America’s argument for free trade is that in many cases it already offers unimpeded imports of industrial inputs from developing markets. Yet those countries have tariffs in place to protect domestic industries, hindering the sale of American capital goods. Although this relationship benefits the…often politically well-connected…local players, it denies domestic buyers the ability to purchase higher quality products at possibly lower prices. This allows the local enterprises to evade the productivity enhancing discipline provided by competition. And obviously, it hinders the revenue growth of advanced economy manufacturers.
The U.S. and Europe live in glass houses when complaining about trade barriers as both block the import of agricultural goods that compete directly with powerful local producers, the sugar industry being the best example of U.S. trade doublespeak. Just as in the example above, domestic consumers suffer, as well as farmers (often extremely poor ones) in agrarian-dependent undeveloped economies. The consistent implementation of a free trade agenda would go a long way in meeting other foreign policy goals such as the alleviation of poverty and establishment of stable governments in transitional regions.
A Few Others Hot Topics
Not mentioned here is the ongoing Eurozone debt crisis as U.S. foreign policy initiatives have little impact on developments in Brussels and Frankfurt, although the Fed and administration have not been afraid to chime in about the joys of debasing one’s currency to dig out of a fiscal mess. Should the crisis continue, U.S. corporate earnings would likely suffer due to lost exports and lower sales by their European operations. A weakening of the Euro against the dollar would also make European…namely German….industrial products more competitive in global markets versus their American counterparts.
Tied into the Arab Spring is the democracy agenda championed by recent administrations. While true that representative governments seldom go to war with each other, it remains to be seen how pragmatic newly established regimes in the Middle East (and beyond) are in their relations with the West and adhering to the rules of the global economy. These questions are the same raised with regard to China.

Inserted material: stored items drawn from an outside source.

- ZnCuPt₂ (R3̄m, rhombohedral), (112̄0) surface plane, film 4.1 angstroms in thickness: optB88-vdW density of states N(E) averaged over approximately EF ± 0.2 eV 0.929 states/eV per atom
- PdHf₂H₂ (I4/mmm, tetragonal): r2SCAN+SOC density of states N(E) averaged over approximately EF ± 0.2 eV 0.652 states/eV per atom
- half-Heusler PdMgSb: r2SCAN+SOC density of states N(E) averaged over approximately EF ± 0.2 eV 0.391 states/eV per atom, mean Fermi speed 8.302 10⁵ m/s
- AlGa₄N₂As₃ (R3m, rhombohedral): BEEF-vdW density of states N(E) averaged over approximately EF ± 0.2 eV 0.073 states/eV per atom
- V4ZnGeC2 (P-6m2), (11-20) surface, 5.9 Å film: r2SCAN density of states N(E) averaged over approximately EF ± 0.2 eV 0.759 states/eV per atom
- RuNi5 (Pmmn), (010) surface, 15.0 Å film: HSE06 density of states N(E) averaged over approximately EF ± 0.2 eV 0.176 states/eV per atom, electron spin polarization in an energy window around EF -2.09 %, largest single-site spin moment (m_max) 1.920 Bohr magnetons
- Ni₃CoSc₄ (P4/mmm, tetragonal), (1 1 0) surface plane, film 11.0 angstroms in thickness: WC (remark: doubtful) density of states N(E) averaged over approximately EF ± 0.2 eV 0.716 states/eV per atom
- W₂VCN₂ (P6̄m2, hexagonal): r2SCAN density of states N(E) averaged over approximately EF ± 0.2 eV 0.340 states/eV per atom
- W₃Ta₂, (001)-cut slab, thickness ≈ 8 Å, indexed as {100} in the underlying cubic cell, Nb substituted for the outermost W: HSE12s density of states N(E) averaged over approximately EF ± 0.2 eV 0.941 states/eV per atom
- Nb₂HfN (P4/nmm, tetragonal): r2SCAN density of states N(E) averaged over approximately EF ± 0.2 eV 0.767 states/eV per atom
- TiZrGe (P6̄2m, hexagonal), (101̄0) surface plane, film 18.3 angstroms in thickness: r2SCAN density of states N(E) averaged over approximately EF ± 0.2 eV 0.787 states/eV per atom
- Ti3W2Zn, (110) film, about 9 Å thick, with Zr for the outermost Ti: BLYP density of states N(E) averaged over approximately EF ± 0.2 eV 1.090 states/eV per atom
- AgPd₂Ti₂, (100)-cut slab, thickness t ≈ 15 Å (ordered-cell indices), Ni substitution at the outermost Pd sites: HSE06 density of states N(E) averaged over approximately EF ± 0.2 eV 0.444 states/eV per atom, electron spin polarization in an energy window around EF 4.88 %, largest single-site spin moment (m_max) 1.107 Bohr magnetons
- AlGaMn₄ (Cmmm, orthorhombic), (1 0 0) surface plane, film 3.9 angstroms in thickness: PBEsol (remark: doubtful) density of states N(E) averaged over approximately EF ± 0.2 eV 0.890 states/eV per atom, electron spin polarization in an energy window around EF -2.68 %, largest single-site spin moment (m_max) 1.066 Bohr magnetons
- Zn₂MnN₃ (Cmc2₁, orthorhombic), (1 1 0) surface plane, film 9.4 angstroms in thickness: PBEsol (remark: not the ground state) density of states N(E) averaged over approximately EF ± 0.2 eV 0.348 states/eV per atom, electron spin polarization in an energy window around EF 35.03 %
- CuIr₂Sc₃ (Cmmm, orthorhombic), (1 0 0) surface plane, film 9.1 angstroms in thickness: HSE06 density of states N(E) averaged over approximately EF ± 0.2 eV 0.499 states/eV per atom
- CoZr₂Si₂ (C2/m, monoclinic): r2SCAN+rVV10 density of states N(E) averaged over approximately EF ± 0.2 eV 0.666 states/eV per atom
- NiSi (nickel monosilicide) (P4/mmm, tetragonal): LDA density of states N(E) averaged over approximately EF ± 0.2 eV 0.442 states/eV per atom, mean Fermi speed 4.586 10⁵ m/s
- NbCoGe₂ (P4/nmm, tetragonal): BEEF-vdW density of states N(E) averaged over approximately EF ± 0.2 eV 0.553 states/eV per atom
- HfTiCu (P4/nmm): HSE06 density of states N(E) averaged over approximately EF ± 0.2 eV 0.366 states/eV per atom
- Y₃AsS₂ (P3̄m1, trigonal), (112̄0) surface plane, film 3.9 angstroms in thickness: r2SCAN (remark: doubtful) density of states N(E) averaged over approximately EF ± 0.2 eV 0.681 states/eV per atom
- Zr₇Hf₂ (P6̄2m, hexagonal): HSE12s density of states N(E) averaged over approximately EF ± 0.2 eV 0.868 states/eV per atom
- CoSeS (P3m1, trigonal), isolated sheet, 1L: LDA density of states N(E) averaged over approximately EF ± 0.2 eV 0.507 states/eV per atom
- PdPt₄Ti₅ (P4/mmm, tetragonal), (1 1 0) surface plane, film 3.9 angstroms in thickness: PBEsol density of states N(E) averaged over approximately EF ± 0.2 eV 1.733 states/eV per atom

Lastly, as has been pointed out on the campaign trail, domestic economic issues are tied to foreign affairs. The stronger America is financially, the more likely it can both influence the debate on a range of international issues, and symbolically it can continue to serve as an example of open markets and economic opportunity. With luck, American voters will hear national level candidates address these issues in a thoughtful manner in coming weeks and offer viable strategies. With the economy stuck in low gear, politicians will need to take into account all issues, foreign and domestic, that have an economic impact and avoid paths that will only exacerbate the situation.